**WORK INSTRUCTION:**
Please give again, word for word, the lines that lie between the start of the listing below and the line with "0.236 states/eV per atom", both included.

___

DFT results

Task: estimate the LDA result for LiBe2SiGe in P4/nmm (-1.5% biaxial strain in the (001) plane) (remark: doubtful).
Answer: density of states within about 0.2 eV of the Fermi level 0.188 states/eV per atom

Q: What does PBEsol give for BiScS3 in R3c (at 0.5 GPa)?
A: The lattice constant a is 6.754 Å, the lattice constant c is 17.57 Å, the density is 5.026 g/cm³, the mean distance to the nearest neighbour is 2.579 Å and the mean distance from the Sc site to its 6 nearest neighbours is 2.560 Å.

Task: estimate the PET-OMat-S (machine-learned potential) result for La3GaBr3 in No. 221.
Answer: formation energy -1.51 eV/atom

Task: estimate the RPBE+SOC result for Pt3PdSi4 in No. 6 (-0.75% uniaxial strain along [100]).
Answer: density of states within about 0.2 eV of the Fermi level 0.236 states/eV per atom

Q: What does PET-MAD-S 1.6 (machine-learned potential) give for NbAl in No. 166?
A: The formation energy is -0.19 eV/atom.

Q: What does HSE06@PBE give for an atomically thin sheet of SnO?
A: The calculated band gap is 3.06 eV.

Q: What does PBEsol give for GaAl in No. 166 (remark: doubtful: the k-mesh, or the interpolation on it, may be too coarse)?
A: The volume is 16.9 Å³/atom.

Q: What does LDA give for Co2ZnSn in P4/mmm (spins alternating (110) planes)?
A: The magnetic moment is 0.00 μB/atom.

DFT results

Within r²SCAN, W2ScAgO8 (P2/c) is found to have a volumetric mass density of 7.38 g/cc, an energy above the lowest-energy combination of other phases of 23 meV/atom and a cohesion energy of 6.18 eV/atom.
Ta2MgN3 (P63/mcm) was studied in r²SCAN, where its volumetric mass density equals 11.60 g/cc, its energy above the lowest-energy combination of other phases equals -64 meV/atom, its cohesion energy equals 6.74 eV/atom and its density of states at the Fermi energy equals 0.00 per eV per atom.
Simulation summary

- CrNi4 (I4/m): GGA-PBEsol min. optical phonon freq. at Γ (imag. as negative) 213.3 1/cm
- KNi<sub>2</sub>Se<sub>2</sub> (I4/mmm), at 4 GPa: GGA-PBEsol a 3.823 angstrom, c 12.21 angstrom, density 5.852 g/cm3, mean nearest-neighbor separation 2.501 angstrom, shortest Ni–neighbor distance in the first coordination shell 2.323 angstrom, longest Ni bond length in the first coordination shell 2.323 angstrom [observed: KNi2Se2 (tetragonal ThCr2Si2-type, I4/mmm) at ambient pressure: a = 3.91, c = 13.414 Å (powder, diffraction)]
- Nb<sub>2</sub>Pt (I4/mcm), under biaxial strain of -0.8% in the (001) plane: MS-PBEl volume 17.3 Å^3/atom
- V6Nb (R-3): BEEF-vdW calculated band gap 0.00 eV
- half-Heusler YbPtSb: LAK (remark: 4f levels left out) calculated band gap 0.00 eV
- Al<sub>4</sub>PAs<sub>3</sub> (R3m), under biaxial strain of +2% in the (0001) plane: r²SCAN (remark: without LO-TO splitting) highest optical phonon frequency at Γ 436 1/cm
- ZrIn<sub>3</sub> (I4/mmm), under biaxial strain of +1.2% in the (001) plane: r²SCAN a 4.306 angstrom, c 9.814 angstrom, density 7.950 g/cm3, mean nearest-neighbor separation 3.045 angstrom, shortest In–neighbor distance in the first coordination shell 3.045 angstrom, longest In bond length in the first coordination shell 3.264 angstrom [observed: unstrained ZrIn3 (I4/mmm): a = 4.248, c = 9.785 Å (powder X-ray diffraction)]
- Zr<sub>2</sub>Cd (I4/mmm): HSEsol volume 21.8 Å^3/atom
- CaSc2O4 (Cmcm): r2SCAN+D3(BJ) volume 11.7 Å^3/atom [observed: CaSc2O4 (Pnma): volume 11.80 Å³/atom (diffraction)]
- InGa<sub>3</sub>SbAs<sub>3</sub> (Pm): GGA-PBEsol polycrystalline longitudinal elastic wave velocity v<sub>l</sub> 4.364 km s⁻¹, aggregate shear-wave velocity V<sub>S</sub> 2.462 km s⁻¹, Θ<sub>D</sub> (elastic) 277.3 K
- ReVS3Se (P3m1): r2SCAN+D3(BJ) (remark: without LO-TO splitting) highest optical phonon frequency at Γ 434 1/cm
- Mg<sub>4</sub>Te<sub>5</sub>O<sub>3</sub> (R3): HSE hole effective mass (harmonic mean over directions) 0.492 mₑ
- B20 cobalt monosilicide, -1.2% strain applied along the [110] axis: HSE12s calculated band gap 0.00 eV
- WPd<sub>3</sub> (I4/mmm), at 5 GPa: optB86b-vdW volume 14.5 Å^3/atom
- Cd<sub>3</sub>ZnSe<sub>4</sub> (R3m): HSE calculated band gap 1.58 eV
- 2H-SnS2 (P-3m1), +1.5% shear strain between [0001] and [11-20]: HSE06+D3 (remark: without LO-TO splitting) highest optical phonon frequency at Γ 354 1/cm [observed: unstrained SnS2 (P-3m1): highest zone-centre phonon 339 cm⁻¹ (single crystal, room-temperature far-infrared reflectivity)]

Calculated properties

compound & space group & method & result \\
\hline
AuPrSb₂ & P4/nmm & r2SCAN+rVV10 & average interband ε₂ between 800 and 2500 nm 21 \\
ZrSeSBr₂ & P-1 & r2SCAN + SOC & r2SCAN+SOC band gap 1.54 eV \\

___

**RESULT FOR THIS TASK:**
DFT results

Task: estimate the LDA result for LiBe2SiGe in P4/nmm (-1.5% biaxial strain in the (001) plane) (remark: doubtful).
Answer: density of states within about 0.2 eV of the Fermi level 0.188 states/eV per atom

Q: What does PBEsol give for BiScS3 in R3c (at 0.5 GPa)?
A: The lattice constant a is 6.754 Å, the lattice constant c is 17.57 Å, the density is 5.026 g/cm³, the mean distance to the nearest neighbour is 2.579 Å and the mean distance from the Sc site to its 6 nearest neighbours is 2.560 Å.

Task: estimate the PET-OMat-S (machine-learned potential) result for La3GaBr3 in No. 221.
Answer: formation energy -1.51 eV/atom

Task: estimate the RPBE+SOC result for Pt3PdSi4 in No. 6 (-0.75% uniaxial strain along [100]).
Answer: density of states within about 0.2 eV of the Fermi level 0.236 states/eV per atom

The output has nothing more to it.